Scientists from two government agencies confirmed on Wednesday that average global temperatures in 2015 were the highest in 136 years of record keeping, and the world is likely to see more of the same in 2016.
The reason, emphasized NASA climate scientist Gavin Schmidt, is that excess carbon dioxide, created by both deforestation and burning fossil fuels for energy, is trapping heat in the atmosphere.
“The trend over time is why we’re having a record warm year,” Schmidt, the director of NASA’s Goddard Institute for Space Studies, told reporters on Wednesday. “There is no indication that that trend has slowed, paused, or ‘hiatused’ in the past few decades.”

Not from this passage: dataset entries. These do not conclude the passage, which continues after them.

DFT results

With PBEsol, we obtain for AlNi3Zn2 (Cmmm, #65) a lowest zone-centre optic mode frequency (negative when imaginary) of 137.3 cm⁻¹.
Calculations on GaAlB2N4 (R3m) with r²SCAN yield a lowest zone-centre optic mode frequency (negative when imaginary) of 139.6 cm⁻¹, a lattice thermal conductivity at room temperature, averaged over x, y and z of 20.69 W/m·K, a lattice contribution to the thermal conductivity normal to the c axis at room temperature of 23.52 W/m·K and an orientation-averaged phonon thermal conductivity at room temperature for isotopically pure material of 21.22 W/m·K.
With CHGNet 0.3.0 (machine-learned potential), we obtain for GeS2 (P3121, #152) (-0.75% biaxial strain in the (0001) plane) a lowest zone-centre optic mode frequency (negative when imaginary) of 55.75 cm⁻¹.
Calculations on MgSe2Te2Zn3 (P3m1, #156) (-3.6% biaxial strain in the (0001) plane, other dimensions held) with r²SCAN yield a lowest zone-centre optic mode frequency (negative when imaginary) of 25.85 cm⁻¹.
Calculations on Mg2CoAl3 (P63/mmc) with PET-OMat-S (machine-learned potential) yield a lowest zone-centre optic mode frequency (negative when imaginary) of 121.2 cm⁻¹.
With EAM (force field), we obtain for Cu4Pt (I4/m, #87) a lowest zone-centre optic mode frequency (negative when imaginary) of 130.8 cm⁻¹.
Calculations on Al2In2PAsSb2 (Fmm2) with HSE06 yield a lowest zone-centre optic mode frequency (negative when imaginary) of 64.65 cm⁻¹.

Most of the resulting warming has happened over the past 35 years, and 15 of the 16 hottest years on record have occurred since 2001, according to NASA.
Combined, the globe’s average ocean and land surface temperatures in 2015 were 1.62 degrees Fahrenheit above the 20th century average, and a quarter of a degree Fahrenheit warmer than in 2014, said Thomas R. Karl, the director of the National Oceanic and Atmospheric Administration’s National Centers for Environmental Information.
It was the largest year-on-year increase in record-breaking global temperatures, he said.
Both Schmidt and Karl emphasized that that rising greenhouse gas emissions are responsible for record temperatures, independent of weather cycles such as the current warming trend in the central Pacific.
“The interesting thing is that 2015 did not start with an El Niño event in the tropical Pacific,” said Schmidt, but still showed unusually high temperatures early on. “Even without El Niño, this would have been the warmest year on record.”
Schmidt underscored that while climate change can’t be linked to every extreme weather event, it has been firmly linked to severe heat waves, loss of Arctic sea ice, rising sea levels, and the melting of glaciers around the world. “We’ll expect that to continue into 2016,” he said, “as global warming continues.”
Now that a particularly strong El Niño-based warming trend is underway, Schmidt and Karl said, scientists believe it could combine with 2015’s high sea surface temperatures to make 2016 another record-breaking hot year.
If that happens, it will be the first time in the 136-year record that three record-breaking hot years have occurred in a row.
Last year marked the first time in history that average land and sea surface temperatures surged 1.8 degrees Fahrenheit, or one full degree Celsius, beyond those of the 19th century, according to both the NASA and NOAA analyses.
World leaders agreed in December in Paris to keep temperature rise to 2 degrees Celsius.
“What we’re going to see are more and clearer impacts as the climate warms,” said Schmidt. “We’re on a trajectory that, because the carbon cycle is very out of balance right now, can’t be turned around easily,” he said.
While some climate research suggests that an 80 percent cut in carbon emissions between now and 2050 could stabilize the climate, there’s no evidence to date that the world as a whole can find the will to make that happen, Schmidt noted. It is up to “society and policy makers,” he added, “to decide what to do with that information.”